When they came to power in 1984, the Conservatives returned to the constitutional negotiations. M. Brian Mulroney, the new Prime Minister, promised to bring Quebec back into the Canadian Confederation, “with honour and enthusiasm.” But due to his unpopularity, Brian Mulroney announced his resignation on the 24th February, 1993. The Liberal Party won the legislative vote of 25th October with 177 seats out of 295, mostly in Ontario and the east. The Progressive Conservative Party only managed to retain two seats. The official opposition party became Lucien Bouchard’s Bloc Quebecois, a federal political party in Canada defending the promotion of Quebec sovereignty.

Jean Chrétien created his first government on the 4th November, 1993, with two main focuses: stimulating employment (at this time, unemployment affected 11% of the active population) and a reduction of the budget deficit (the debt accumulated by the federal government was 500 billion Canadian dollars in January 1994). On the other hand, Chrétien refused to revisit the question of the constitution. Jean Chrétien’s liberal party came back to power in June 1997 by retaining a reduced majority (155 seats out of 301).

In Québec, the sovereign Parti Québécois won the legislative elections of September, 1994. The new Prime Minister, Jacques Parizeau, called for a referendum on the future of Quebec in October 1995. A very close result against the sovereign option (49.4% yes votes, against 50.6% no votes) led to the resignation of Jacques Parizeau and the arrival of Lucien Bouchard at the head of the Quebec government.

Relations between Ottawa and Quebec were marked by the adoption in Parliament, after heated debate, of the C-20 bill, also known as the Clarity Act, which defined the conditions under which the federal government could accept to undergo negotiations in the case of an eventual referendum in favour of the sovereignty of Quebec.

The liberal government, led by Jean Chrétian, won by a landslide victory in the federal elections of 27th November, 2000, increasing its majority (172 seats out of 301). The crisis at the heart of the Liberal party, caused by the power struggle between Jean Chrétien and his former Finance Minister, Paul Martin, the candidate announced to be his successor since mid-June 2002, led to him announcing his resignation as the country’s leader in December 2003. Paul Martin officially became Canada’s Prime Minister on 12th December, 2003.

On 2nd December, 2006, Stéphane Dion became the 11th leader of the Liberal Party of Canada.

Regarding the issue of the relationship between Quebec and the rest of Canada, the Prime Minister succeeded in passing a motion recognising that Quebec formed a nation at the service of united Canada in the House of Commons, on the 27th November 2006, nearly unanimously.

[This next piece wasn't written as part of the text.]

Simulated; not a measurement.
{"formula": "KMgF3", "space_group": "Pm-3m", "property": "the elastic constants, and the bulk, shear and Young's moduli", "method": {"name": "small strains, starting from the crystal as relaxed in PBEsol", "program": "our DFT code", "run_in": "PBEsol", "as_run": ["Our DFT code strained the relaxed crystal, in PBEsol."], "in_general": "The cell is strained slightly along each independent direction, its atoms are relaxed, and the elastic constants are read from the stresses, in the ground state's own method and magnetic order. The moduli are Hill's means for a dense polycrystal at 0 K. They say how a perfect crystal gives at first, and nothing of when it yields or breaks. Our DFT code, VASP or ABINIT gives the forces and stresses, and our own scripts fit the constants to them. Outside our DFT code they also relax the atoms, and they correct VASP's stress for its cutoff."}, "notes": ["Our DFT code strained the relaxed crystal, in PBEsol."], "structure": {"cell": {"a": 3.991}, "sites": [["K", "1a", 0, 0, 0], ["Mg", "1b", 0.5, 0.5, 0.5], ["F", "3c", 0, 0.5, 0.5]], "relaxed_in": "PBEsol", "starting_structure": "a measured one from the Crystallography Open Database"}, "values": {"bulk_modulus_in_GPa": 72, "shear_modulus_in_GPa": 47, "Young's_modulus_in_GPa": 116}, "notes_on_the_results": {"notes": ["Elastic constants in GPa (atoms relaxed under strains of about 1%): C₁₁ = 138, C₁₂ = 39.5, C₄₄ = 45.2.", "A polycrystal, by Hill's mean: bulk modulus 72.4 GPa, shear modulus 46.8 GPa, Young's modulus 116 GPa, Poisson's ratio 0.23."]}, "run_times": {"this_calculation": ["Our DFT code, PBEsol relaxation in a fixed cell for the elastic constants, 2 runs (5 atoms, 250 k-points, 1 step): 1 s each on 4 vCPUs (AMD EPYC)."]}}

On 7th September, 2008, the Prime Minister called for federal elections. On the 14th October – the day of the elections – Canada found itself again with a new minority government (143 seats against 126) – the third in four years. The leader of the PLC, Stéphane Dion, resigned following the Liberal Party’s failure (76 seats against 96).

At the 2nd May, 2011 elections, the conservative party obtained 39.6% of the votes and 166 seats at the House of Commons. This election allowed the party to create a majority government in parliament. The leader of the Liberal Party of Canada, Michael Ignatieff, announced his resignation 3rd May, 2011 following the disappointing results of the last elections.

Bob Rae became interim leader and assumed office on 25th May, 2011.

Source: French Embassy of Canada

GDP: 247 billion USD
GDP/capita: 38,400 USD
Annual Growth: 2.7%
Inflation: 2.1%
Inflation: 6%
Main industry: Agriculture, mining, metal working, natural gas, petrol, hydroelectricity, forestry, automobile industry
Main partners: USA, EU (including UK and Germany) and Asia (including Japan and South Korea)


In 2008, Canada was the 13th largest economy in the world according to GDP or the 9th largest in the world according to GNP.

The Canadian economy is strongly linked to the US economy, due to geographical proximity and commercial treaties: the automobile treaty (1965-2001), the Free Trade Agreement (FTA or ALE in French) of 1989, the North American Free Trade Agreement (NAFTA) of 1994. Canada has large amounts of natural resources (wood, petrol) and a highly educated population, and has seen average annual growth of 3% since 1993.

Tourism is one of Canada’s main revenue sources. It is the 5th most visited country by foreign tourists, putting it behind France, Spain, USA and Italy. The country has various points of interest in its different regions. Toronto, Montreal and Vancouver are the country’s most visited cities.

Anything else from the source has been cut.